Shares of Evergreen, which has about 45MW/year of solar panel capacity in the U.S. and Germany, are trading around $11, off from the $17.50 high they reached in March. The 52-week low, reached June 1, 2005, is $5.03. Shares of Energy Conversion, which makes other alternative energy products, trade around $41. That's down from their year high in January of $57.84, but up sharply from around $20 this time a year ago.
Energy Conversion has about 25MW/year of solar panel capacity but is expanding to 100MW. By comparison, Japan's Sharp (6753.TO) and Germany's Q-Cells AG (QCE.XE) are the world's two largest solar manufacturers with 428MW and 160MW, respectively.
New Polysilicon Plants Not On Line Until 2008
The dearth of sufficiently pure silicon isn't helped by the fact polysilicon manufacturers are reluctant to boost their production after being burned in the past when the semiconductor market went sour. By 2010, polysilicon production is expected to reach 76,000 metric tons, but currently it is less than 34,000, according to analyst reports.
Even though solar is poised to overtake semiconductors as the largest user of purified silicon, there has been concern about adding capacity to support an industry dependent on government subsidies. But long-term approval of some state solar subsidy pacts in the U.S. and continued subsidies in Japan and Germany have assuaged those fears, and several silicon suppliers are now boosting capacity, Solar Energy Industries Association spokesman Noah Kaye said.
Added supply is still about two years away, though, and the bottleneck already manifested itself in March, when Evergreen shares tumbled after MEMC said it wouldn't supply 52 metric tons of granular silicon as expected.
"We believe 2007 is shaping up to be a potentially disruptive year, as many companies have not secured enough silicon supply to meet 2007 capacity expansion plans," Thomas Weisel's Monroe said.
The result could be a return to solar's academic roots.
"The way to make new money in this business is to find new technology that won't use silicon," things that are still in development, said George S. Reichenbach, managing director of venture capital firm Braemer Energy Ventures. Despite solar's recent run, Reichenbach's firm has no investments in the sector. He's considered investing in some thin-film PV makers but said the ones he's seen so far were too pricey.

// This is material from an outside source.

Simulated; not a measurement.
{"formula": "Ni2IrTe6", "space_group": "C2/m", "property": "Bader charges", "method": {"name": "r²SCAN+rVV10, with Bader's analysis of the density", "program": "our DFT code", "known_error": "In our tests on over 100 crystals, our DFT code's and VASP's mean charges of an element differed by 0.01 e in the median, and by about 0.3 e at most, in perchlorates, where our DFT code's match a calculation with all the electrons."}, "notes": ["Sites are numbered by element in the order of the structure's list, and are given only where an element's atoms differ by 0.05 e or more.", "A Bader charge is not an oxidation state: in a salt it's usually smaller, and in an alloy it also counts how the atoms share the space.", "Our own script averages the atoms' charges, and gives any maximum of the density on a bond between two like atoms of a non-metal or metalloid to those atoms.", "Electrons between the atoms, as in an electride, count as an atom's unless the density has a maximum there.", "The values leave out spin–orbit coupling."], "values": {"mean_charges_e": {"Ni": 0.07, "Ir": -0.4, "Te": 0.04}, "charges_of_unlike_sites_e": {"Te1": 0.05, "Te2": -0.02, "Te3": 0.1}, "mean_basin_volumes_Å3": {"Ni": 12.7, "Ir": 19.9, "Te": 27.4}}, "structure": {"cell": {"a": 20.226, "b": 3.906, "c": 5.317, "beta": 90.69}, "sites": [["Ni", "4i", 0.3321, 0, 0.0053], ["Ir", "2a", 0, 0, 0], ["Te", "4i", 0.1148, 0, 0.2378], ["Te", "4i", 0.2208, 0, 0.7606], ["Te", "4i", 0.4449, 0, 0.2605]], "relaxed_in": "r²SCAN+rVV10", "starting_structure": "a calculated one from the Alexandria database"}, "ground_state": {"method": "r²SCAN+rVV10", "program": "our DFT code", "energy_above_hull_meV_per_atom": 3, "magnetic_order": "none"}, "run_times": {"this_property": ["Our DFT code, r²SCAN+rVV10 single point with Bader charges (9 atoms, 450 k-points): 22 s on 16 vCPUs (AMD EPYC)."]}}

Another answer to the silicon issue could be vertical integration, Pichel said. Norway's Renewable Energy Co. (REC.OS) is the closest thing to a fully integrated player right now, making polysilicon and wafers as well as some panels. Renewable Energy listed on the Oslo Stock Exchange earlier this month.
(Piper Jaffray has done investment banking for Energy Conversion and MEMC. Thomas Weisel makes a market in Evergreen Solar shares.)